### YOUR TASK
According to the text on running Jupyter on a cluster computer, which cluster scheduling system does the script assume the cluster is using?

### DOCUMENT TEXT

━━━━

Most of the necessary comments are in the jupyter.sh
file. A word about
what problem we are trying to solve is called for.
In a cluster computer, you want to run Jupyter on a compute node while using one's own Linux workstation (or Mac) for the browser and the user interface. Doing so is not technically difficult and does not require installing any new software on the client computer, but for people who are unfamiliar with ssh and tunneling and even the internal configuration of the cluster, it is a mistake prone operation.
jupyter.sh
is a file of shell functions that can be placed on the user's
workstation. Rather
than divide the shell functions into client and server, they are all present
in the one file and the shell script uploads itself to the cluster when run.
Not all the functions in the script are used on all the computers involved, but experience
shows that it is less problematic to distribute just one file.
- The script assumes the cluster is using SLURM --- it is the most widely used cluster scheduling system, and the one we use at University of Richmond. Changing it for SGE or Torq should not be too much trouble.

━━━━

### INPUT DATA
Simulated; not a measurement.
{"formula": "Ti3NbZn", "space_group": "C2/m", "property": "relaxed structure and formation energy", "method": {"name": "r²SCAN", "program": "dft", "known_error": "On alloys and other crystals with few anions or none in our tests, it missed measured formation enthalpies by 0.05 eV per atom and volumes by 1.5% on average. Its competing phases and elements may have used any of our builds. Put on one zero, their energies agreed within 0.13 meV per atom in nine of ten, but about one magnetic run in fifty ended in another state."}, "notes": ["A learned potential took the relaxation's first steps, and DFT finished it. No distortion of lower symmetry was looked for, except any that an order of spins or orbitals brings, so the crystal may be unstable against one.", "The hull is built from a list of measured and predicted phases of these elements, in the same method. Most of those were relaxed by a learned potential and then loosely by DFT, which in a few left the potential's cell as it was.", "In our tests the cohesive energies of 22 transition metals missed by 0.4 eV per atom on average, and a compound carries its elements' errors in proportion.", "The states at the Fermi level are averaged over about 0.1 eV.", "A label such as Ti1 counts that element's sites, in the structure's order.", "The formation energy is relative to ω-Ti (lower in r²SCAN than its usual form), bcc Nb and hcp Zn.", "Our list of phases has no other structure of this formula, so none was compared.", "r²SCAN can give a metal moments that are too large, or that the real one lacks, and can choose the wrong order."], "values": {"formation_energy_eV_per_atom": -0.059, "energy_above_hull_meV_per_atom": 49, "cohesive_energy_eV_per_atom": 4.45, "band_gap_eV": 0.0, "states_at_fermi_level_per_eV_per_atom": 0.91, "unenhanced_sommerfeld_coefficient_mJ_per_K2_per_mol_of_atoms": 2.15, "density_g_per_cm3": 5.97, "volume_Å3_per_atom": 16.8, "magnetic_order": "antiferromagnetic", "kind_of_order_is_decided_in_this_method": true, "net_moment_μB_per_formula_unit": 0.0, "dimensions_of_bonding": 3, "is_polar": false, "nearest_neighbours_Å": {"Zn–Zn": 2.55, "Ti–Zn": 2.68, "Nb–Nb": 2.72}, "neighbours": {"Ti1": "2 Zn at 2.68 and 3.05 Å, 5 Nb (2 at 2.79, 1 at 2.86 and 2 at 3.27 Å) and 7 Ti at 2.82 to 3.29 Å", "Ti2": "3 Zn (2 at 2.80 and 1 at 2.85 Å), 3 Nb (2 at 2.82 and 1 at 2.85 Å) and 8 Ti at 2.84 to 3.29 Å", "Ti3": "3 Zn (2 at 2.71 and 1 at 2.79 Å), 2 Nb at 2.73 and 3.20 Å and 7 Ti at 2.86 to 3.21 Å", "Nb": "3 Nb (1 at 2.72 and 2 at 3.37 Å), 10 Ti (7 at 2.73 to 2.86 and 3 at 3.20 to 3.27 Å) and 1 Zn at 3.16 Å", "Zn": "1 Zn at 2.55 Å, 8 Ti at 2.68 to 3.05 Å and 1 Nb at 3.16 Å"}, "lowest_mixture_of_other_formulas": [{"formula": "Ti2Zn", "space_group": "I4/mmm", "share_of_atoms": 0.6, "formation_energy_eV_per_atom": -0.18, "structure_is_from": "the Materials Project"}, {"formula": "Nb", "share_of_atoms": 0.2}, {"formula": "Ti", "share_of_atoms": 0.2}], "energy_above_that_mixture_meV_per_atom": 49}, "structure": {"cell": {"a": 9.883, "b": 4.643, "c": 7.713, "beta": 108.33}, "sites": [["Ti", "4i", 0.0511, 0, 0.3484], ["Ti", "4i", 0.2516, 0, 0.7552], ["Ti", "4i", 0.4323, 0, 0.1394], ["Nb", "4i", 0.3553, 0, 0.4499], ["Zn", "4i", 0.1358, 0, 0.0506]], "relaxed_in": "r²SCAN", "before_relaxation": {"source": "a calculated one from the Alexandria database", "space_group": "C2/m", "cell": {"a": 9.824, "b": 4.659, "c": 7.727, "beta": 108.24}, "sites": [["Ti", "4i", 0.0544, 0, 0.3531], ["Ti", "4i", 0.2512, 0, 0.7536], ["Ti", "4i", 0.4363, 0, 0.1416], ["Nb", "4i", 0.3568, 0, 0.4523], ["Zn", "4i", 0.1371, 0, 0.0507]]}}, "run_times": {"relaxation_and_ground_state": ["The learned potential PET-MAD, first guess at the structure, which DFT may not use (10 atoms): 11 s on 4 vCPUs (Intel Xeon).", "r²SCAN single point, 2 runs (10 atoms): 18 s (192 k-points, light settings) and 21 s (64 k-points, spin-polarised) on 4 vCPUs (AMD EPYC).", "r²SCAN single point, 43 runs (spin-polarised): from 7 s (10 atoms, 192 k-points, light settings) to 74 s (20 atoms, 288 k-points) on 16 vCPUs, summing to 15 min.", "r²SCAN relaxation, 4 runs (spin-polarised): from 39 s (10 atoms, 240 k-points, 8 steps) to 68 s (20 atoms, 112 k-points, 5 steps) on 16 vCPUs, summing to 3.6 min.", "r²SCAN single point, 4 runs (10 atoms, 192 k-points, spin-polarised, light settings): 34 s to 2.2 min each on 16 vCPUs (AMD EPYC), summing to 6.8 min.", "r²SCAN single point with band energies (20 atoms, 288 k-points, bands at 232 k-points, spin-polarised): 1.7 min on 16 vCPUs (AMD EPYC).", "Together these used 7.3 vCPU-hours."]}}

━━━━

### RESPONSE
SLURM